About this exercise — Once the line containing "SnW2S4Se2, Cl-on-Se substitution" is found in the entries below, reproduce it and every line after it, stopping at and including the line containing "Pd6CoFe (P4/mmm), Ni-on-Co"; reproduce nothing else, and keep each line exact.

Supplied data —
▬▬▬▬▬▬

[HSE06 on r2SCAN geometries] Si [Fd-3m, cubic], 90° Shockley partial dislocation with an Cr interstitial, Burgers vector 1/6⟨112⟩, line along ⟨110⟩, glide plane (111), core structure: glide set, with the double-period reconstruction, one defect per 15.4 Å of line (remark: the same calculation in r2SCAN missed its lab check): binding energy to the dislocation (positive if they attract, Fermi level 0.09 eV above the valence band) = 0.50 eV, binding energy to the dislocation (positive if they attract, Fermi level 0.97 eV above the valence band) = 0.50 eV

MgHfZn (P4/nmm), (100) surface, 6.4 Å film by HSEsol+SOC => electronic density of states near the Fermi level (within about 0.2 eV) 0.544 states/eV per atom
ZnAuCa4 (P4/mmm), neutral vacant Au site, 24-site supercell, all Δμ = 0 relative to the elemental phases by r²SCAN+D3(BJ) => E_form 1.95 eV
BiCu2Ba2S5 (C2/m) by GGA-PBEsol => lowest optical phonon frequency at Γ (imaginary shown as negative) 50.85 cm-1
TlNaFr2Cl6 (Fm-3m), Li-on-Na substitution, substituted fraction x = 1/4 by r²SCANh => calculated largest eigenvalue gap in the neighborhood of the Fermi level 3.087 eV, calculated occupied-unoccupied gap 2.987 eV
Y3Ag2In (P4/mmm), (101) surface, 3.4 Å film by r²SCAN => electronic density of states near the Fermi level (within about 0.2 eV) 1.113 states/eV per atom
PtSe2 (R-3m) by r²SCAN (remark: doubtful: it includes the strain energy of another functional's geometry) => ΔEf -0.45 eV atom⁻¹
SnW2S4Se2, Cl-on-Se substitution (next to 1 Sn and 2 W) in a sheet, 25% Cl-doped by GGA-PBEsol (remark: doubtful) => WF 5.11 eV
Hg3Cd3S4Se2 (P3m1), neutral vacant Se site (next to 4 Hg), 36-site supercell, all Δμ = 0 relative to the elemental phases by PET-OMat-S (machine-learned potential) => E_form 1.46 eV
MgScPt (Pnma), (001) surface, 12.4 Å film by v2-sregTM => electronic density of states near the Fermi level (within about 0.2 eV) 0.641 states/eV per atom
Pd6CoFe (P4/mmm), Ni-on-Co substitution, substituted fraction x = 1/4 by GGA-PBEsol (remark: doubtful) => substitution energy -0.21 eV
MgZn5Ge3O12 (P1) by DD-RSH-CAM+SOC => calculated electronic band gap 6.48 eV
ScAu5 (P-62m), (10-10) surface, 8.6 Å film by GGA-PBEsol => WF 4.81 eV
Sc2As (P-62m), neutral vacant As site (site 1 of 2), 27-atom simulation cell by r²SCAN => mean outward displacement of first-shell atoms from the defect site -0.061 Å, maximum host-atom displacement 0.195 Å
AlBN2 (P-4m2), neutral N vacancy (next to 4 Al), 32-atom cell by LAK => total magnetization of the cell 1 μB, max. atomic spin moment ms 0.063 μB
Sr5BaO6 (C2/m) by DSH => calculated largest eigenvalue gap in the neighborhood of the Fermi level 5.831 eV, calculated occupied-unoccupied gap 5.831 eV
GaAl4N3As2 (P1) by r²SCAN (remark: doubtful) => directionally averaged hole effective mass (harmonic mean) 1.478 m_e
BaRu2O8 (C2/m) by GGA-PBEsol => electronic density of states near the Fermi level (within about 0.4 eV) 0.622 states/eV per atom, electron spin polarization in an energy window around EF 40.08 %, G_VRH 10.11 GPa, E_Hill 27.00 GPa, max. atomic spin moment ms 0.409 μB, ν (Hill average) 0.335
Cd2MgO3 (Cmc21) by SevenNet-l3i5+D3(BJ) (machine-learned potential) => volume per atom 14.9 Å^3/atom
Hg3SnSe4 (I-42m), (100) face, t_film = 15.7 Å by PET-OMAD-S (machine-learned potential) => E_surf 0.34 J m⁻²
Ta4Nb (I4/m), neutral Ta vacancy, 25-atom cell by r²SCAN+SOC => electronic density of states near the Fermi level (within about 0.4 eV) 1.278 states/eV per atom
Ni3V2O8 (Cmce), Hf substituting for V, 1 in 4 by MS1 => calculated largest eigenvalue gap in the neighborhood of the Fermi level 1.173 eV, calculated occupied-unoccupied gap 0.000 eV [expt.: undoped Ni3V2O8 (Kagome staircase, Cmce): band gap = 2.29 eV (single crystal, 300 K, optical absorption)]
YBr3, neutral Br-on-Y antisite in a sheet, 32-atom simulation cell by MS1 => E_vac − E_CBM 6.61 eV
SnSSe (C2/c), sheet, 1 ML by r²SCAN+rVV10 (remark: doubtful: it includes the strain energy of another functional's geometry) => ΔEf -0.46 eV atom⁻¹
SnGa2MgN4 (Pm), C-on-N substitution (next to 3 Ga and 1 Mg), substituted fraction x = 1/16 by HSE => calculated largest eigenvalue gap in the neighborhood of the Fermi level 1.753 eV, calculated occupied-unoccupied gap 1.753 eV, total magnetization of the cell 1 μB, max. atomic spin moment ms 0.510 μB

▬▬▬▬▬▬

Finished exercise —
SnW2S4Se2, Cl-on-Se substitution (next to 1 Sn and 2 W) in a sheet, 25% Cl-doped by GGA-PBEsol (remark: doubtful) => WF 5.11 eV
Hg3Cd3S4Se2 (P3m1), neutral vacant Se site (next to 4 Hg), 36-site supercell, all Δμ = 0 relative to the elemental phases by PET-OMat-S (machine-learned potential) => E_form 1.46 eV
MgScPt (Pnma), (001) surface, 12.4 Å film by v2-sregTM => electronic density of states near the Fermi level (within about 0.2 eV) 0.641 states/eV per atom
Pd6CoFe (P4/mmm), Ni-on-Co substitution, substituted fraction x = 1/4 by GGA-PBEsol (remark: doubtful) => substitution energy -0.21 eV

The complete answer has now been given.